Pitfalls of best-of-breed integrated business applications
While the best-of-breed approach is often a necessity for many companies, it is never the best choice from an enterprise integration standpoint. Any time many bolt-on systems are involved, overall systems integration will be compromised to a greater or lesser degree.
If you decide to use the best-of-breed approach (for good business reasons), it is important to understand what you are getting into and plan the project schedule and budget accordingly.
Application integration complexities
Developing interfaces between systems is rarely as seamless as most vendors claim. Below are the common pitfalls:
- Different technology platforms or limitations may prohibit the best possible interface design.
- Since multiple systems are used in the business, it may be necessary for some users to work in several systems to perform their daily jobs.
- What at first may appear as a single interface between two systems could require many interfaces -- and some may go in both directions.
- Field usage and format issues between systems can result in cross-reference tables and complex interface programs.
- The required frequency of the interface -- real-time or period batch updates -- drives complexity.

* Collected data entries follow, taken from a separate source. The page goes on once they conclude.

Y2IrPt3Si4 (P-4m2) by ML-r2SCAN → ε1 at 633 nm 2.4
Dy2Ni2Si (C2/c) by ML-r2SCAN → ε1 at 633 nm -2.0
Sr2Pd4Ga3Ge (P-4m2) by ML-r2SCAN → ε1 at 633 nm -14.1
Mg2In5Bi5 (C2/m) by ML-r2SCAN+rVV10 → ε1 at 633 nm -12.5
KCd4As2P (R-3m) by ML-r2SCAN+rVV10 → ε1 at 633 nm 13.3
Sr3ScAlIn7 (Pc) by ML-r2SCAN → ε1 at 633 nm -5.3
La8Zn2Ge (C2/m) by ML-r2SCAN → ε1 at 633 nm -10.4
CaLaAs6 (Cm) by ML-r2SCAN → ε1 at 633 nm 12.1
W2MgAl (P4/mmm) by ML-r2SCAN → ε1 at 633 nm 8.5
Al5Ga (P4/mmm) by ML-r2SCAN → ε1 at 633 nm -50.8
CaNb3S6 (P63/mcm) by ML-r2SCAN → ε1 at 633 nm 14.2
ZnBi2 (I4_122) by ML-r2SCAN+rVV10 → ε1 at 633 nm 4.0
ZrMnZn4 (F-43m) by ML-r2SCAN → ε1 at 633 nm -1.9
Ti3Fe2Co (P4/mmm) by ML-r2SCAN → ε1 at 633 nm 10.1
NiPd3Be (Immm) by ML-r2SCAN → ε1 at 633 nm -9.7
Ti3TaMn (C2/m) by ML-r2SCAN → ε1 at 633 nm 5.2
Sm3Ni3Mg2 (Cmcm) by ML-r2SCAN → ε1 at 633 nm -4.8
V2Co9Li (P4/mmm) by ML-r2SCAN → ε1 at 633 nm -6.7
Ca2Au2Sn (C2/c) by ML-r2SCAN → ε1 at 633 nm -8.1
W2PtPd6 (P2/m) by ML-r2SCAN → ε1 at 633 nm -4.6
Al2ZnAg (P4/mmm) by ML-r2SCAN → ε1 at 633 nm -29.5
Hf3ZrTa16Mo4 (P-3) by ML-r2SCAN → ε1 at 633 nm -2.6
Ta3MnFe2 (Cmmm) by ML-r2SCAN → ε1 at 633 nm 11.0
Y2Pd3ZnSn4 (P-4m2) by ML-r2SCAN → ε1 at 633 nm 0.6
NSi2Au6 (C2/m) by ML-r2SCAN → ε1 at 633 nm -6.3
Zr2Ti4CuPd (P4/mmm) by ML-r2SCAN → ε1 at 633 nm -8.2
Pd3SiB (C2/m) by ML-r2SCAN → ε1 at 633 nm 2.2
La4Y2SbTe (P2/m) by ML-r2SCAN+rVV10 → ε1 at 633 nm -3.4
ZrZnCa2 (P4/mmm) by ML-r2SCAN → ε1 at 633 nm -7.0
Mg13Ta2InNiAg (Fdd2) by ML-r2SCAN → ε1 at 633 nm -11.1
niobium monosulfide (NbS) (P6_3/mmc) by ML-r2SCAN → ε1 at 633 nm -4.5
NbBi (P6_3/mmc) by ML-r2SCAN → ε1 at 633 nm 5.1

Neural-network predictions for known or invented materials (not simulated directly).

UBC [I41/amd]
functional: ML-r²SCAN, quasi-harmonic to first order
mean linear thermal expansion at 300 K by r2SCAN: 5.9 10⁻⁶/K

actinium rhodium antimonide Ac₃Rh₃Sb₄ [I4̄3d, No. 220]
functional: ML-r²SCAN, quasi-harmonic to first order
mean linear thermal expansion at 300 K by r2SCAN: 13.3 10⁻⁶/K

La-Lu-Cu-Pd compound La₃LuCu₄Pd₄ [Ima2, No. 46]
functional: ML-r²SCAN, quasi-harmonic to first order
mean linear thermal expansion at 300 K by r2SCAN: 13.7 10⁻⁶/K

sodium tantalum niobium oxide Na₄TaNb₃O₁₂ [R3, No. 146]
functional: ML-r2SCAN meta-GGA
mean linear thermal expansion at 300 K: 13.3 ppm/K

beryllium rhodium phosphide Be₂Rh₆P [Fm3̄m, No. 225]
functional: ML-r²SCAN, quasi-harmonic to first order
mean linear thermal expansion at 300 K by r2SCAN: 9.1 10⁻⁶/K

Mg-In compound Mg₃In₇ [Im3̄m, No. 229]
functional: ML-r2SCAN meta-GGA
mean linear thermal expansion at 300 K: 23.2 ppm/K

ScRuAl [Pnma]
functional: ML-r2SCAN meta-GGA
mean linear thermal expansion at 300 K: 9.0 ppm/K

cadmium indium telluride [R3̄m, No. 166]
functional: ML-r2SCAN meta-GGA
mean linear thermal expansion at 300 K: 11.4 ppm/K

tantalum boride Ta₃B₂ [P4/mbm, No. 127]
functional: ML-r2SCAN meta-GGA
mean linear thermal expansion at 300 K: 4.9 ppm/K

tantalum molybdenum silicide TaMoSi [Pnma, No. 62]
functional: ML-r2SCAN meta-GGA
mean linear thermal expansion at 300 K: 6.2 ppm/K

tin molybdenum oxide Sn₂MoO₅ [Pna2₁, No. 33]
functional: ML-r2SCAN meta-GGA
mean linear thermal expansion at 300 K: 14.2 ppm/K

ordered SnTe₀.₂₅Se₀.₇₅ [R3m, No. 160]
functional: ML-r²SCAN+rVV10
mean linear thermal expansion at 300 K: 13.5 ppm/K

Pt-Cu-In compound Pt₅CuIn₄ [Pmm2, No. 25]
functional: ML-r²SCAN, quasi-harmonic to first order
mean linear thermal expansion at 300 K by r2SCAN: 12.0 10⁻⁶/K

iron aluminum germanide Fe₄AlGe [Cmc2₁, No. 36]
functional: ML-r²SCAN, quasi-harmonic to first order
mean linear thermal expansion at 300 K by r2SCAN: 13.3 10⁻⁶/K

Tb-Mn compound TbMn₂ [Cmcm, No. 63]
functional: ML-r2SCAN meta-GGA
mean linear thermal expansion at 300 K: 14.5 ppm/K

V3B [Pmmn]
functional: ML-r²SCAN, quasi-harmonic to first order
mean linear thermal expansion at 300 K by r2SCAN: 5.9 10⁻⁶/K

P [R-3m]
functional: ML-r²SCAN+rVV10, quasi-harmonic to first order
mean linear thermal expansion at 300 K by r2SCAN: 12.6 10⁻⁶/K

AlB2-type gadolinium diboride
functional: ML-r²SCAN, quasi-harmonic to first order
mean linear thermal expansion at 300 K by r2SCAN: 7.0 10⁻⁶/K

calcium nickel silver boride CaNi₃AgB [P3, No. 143]
functional: ML-r²SCAN, quasi-harmonic to first order
mean linear thermal expansion at 300 K by r2SCAN: 12.8 10⁻⁶/K

Ca-Cu-In compound Ca₂Cu₂In [Immm, No. 71]
functional: ML-r2SCAN meta-GGA
mean linear thermal expansion at 300 K: 18.0 ppm/K

BaSnSb₂S₆ [Pmn2₁, No. 31]
functional: ML-r²SCAN, quasi-harmonic to first order
mean linear thermal expansion at 300 K by r2SCAN: 16.3 10⁻⁶/K

C14H24LiP [P-1]
functional: ML-r2SCAN meta-GGA
mean linear thermal expansion at 300 K: 28.6 ppm/K

Cu-Ag-Y-Ga compound Cu₂Ag₆Y₃Ga₂ [Pmm2, No. 25]
functional: ML-r²SCAN, quasi-harmonic to first order
mean linear thermal expansion at 300 K by r2SCAN: 16.5 10⁻⁶/K

Ce₂H₂TeSe [P3̄m1, No. 164]
functional: ML-r²SCAN+rVV10, quasi-harmonic to first order
mean linear thermal expansion at 300 K by r2SCAN: 12.8 10⁻⁶/K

Machine-learning estimates for real and hypothetical materials:

When monoclinic Cu₄Tl₃GaTe₂O₁₂ [#4] is calculated with ML-DFT-r2SCAN, the vibrational free energy F_vib at T = 1000 K is -299 meV per atom.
Learned estimates of DFT results for materials that may not exist (not calculations)

## NiP2O6 (space group No. 60), neutral P vacancy (V_P), P-rich
ML-r²SCAN results
formation energy: 11.48 eV

## IrPdIn4 (space group No. 63), neutral In vacancy (V_In), In-rich
ML-r²SCAN results
formation energy: 1.52 eV

## KTaOBr4 (space group No. 5), neutral Ta vacancy (V_Ta), Ta-rich
ML-r²SCAN results
formation energy: 11.16 eV

## Mn3Al2Fe6Ir9W (space group No. 123), neutral Al vacancy (V_Al), Al-rich
ML-r²SCAN results
formation energy: 3.14 eV

## LaGa7Sb8 (space group No. 216), neutral Sb vacancy (V_Sb), Sb-rich
ML-r2SCAN+rVV10 results
formation energy: 2.23 eV

## ZnIn2GeAs4 (space group Pmn21), neutral As vacancy, As-rich
ML-r²SCAN results
formation energy: 2.35 eV

## Ta3AsSe3 (space group No. 176), neutral Se vacancy (V_Se), Se-rich
ML-r²SCAN results
formation energy: 3.68 eV

## Hf2B (space group No. 140), neutral Hf vacancy (V_Hf), Hf-rich
ML-r²SCAN results
formation energy: 3.87 eV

Q: What does ML-DFT (r2SCAN) give for Ir2CuZn [I4/mcm]?
A: The plasma energy in r2SCAN is 5.23 eV.

Q: What does ML-r²SCAN and r²SCAN+rVV10 give for LaY3Tl2SiTe4S6 [#11]?
A: The static dielectric constant is 17.5.

Q: What does ML-r²SCAN with hybrid band edges give for a-Sm2O3 on Ge (remark: a learned potential made the glass; this method failed a lab check; 4f levels left out)?
A: The electron barrier is 2.30 eV.

Q: What does ML-DFT (r2SCAN) give for the ZrC/H-terminated diamond(110) metal-semiconductor junction?
A: The interface energy is 0.97 J/m².

Q: What does ML-r²SCAN+rVV10 give for the VN(100)/1L WS2 junction?
A: The unrelaxed work of separation is 0.57 J/m².

Q: What does ML-DFT (r2SCAN) give for the (111) surface of LaPt2B2 [Fddd]?
A: The work function is 2.99 eV.

Q: What does ML-r²SCAN+U give for MgFeGaO4 [#74] (remark: without LO-TO splitting)?
A: The highest zone-center phonon is 693 cm-1.

Task: estimate the ML-r²SCAN+rVV10 with HSE06 band edges result for Pnma Sb2S3(100) on I-4 ZnIn2Se4(100).
Answer: valence offset (film less substrate) 0.49 eV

Properties predicted by machine learning (not calculations)

Within ML-r2SCAN meta-GGA, Sc8RhAg2 [Immm] is found to have an interband ε2 (3 eV) of 11.1.

Within ML-r2SCAN meta-GGA, LuScO2 [R-3m] is found to have an interband ε2 (3 eV) of 2.82.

In most cases, the more real-time, the tougher it gets.
- Software modifications to either system may be required to add fields to support the interface.
- It may be necessary to purchase additional software, or middleware, and hardware to develop the interface.
In summary, ERP software may not provide all the necessary capabilities for particular areas of the business. It's important to note that the best-of-breed strategy is not a panacea, as the name implies. One should anticipate more time and money to develop interfaces and less business integration.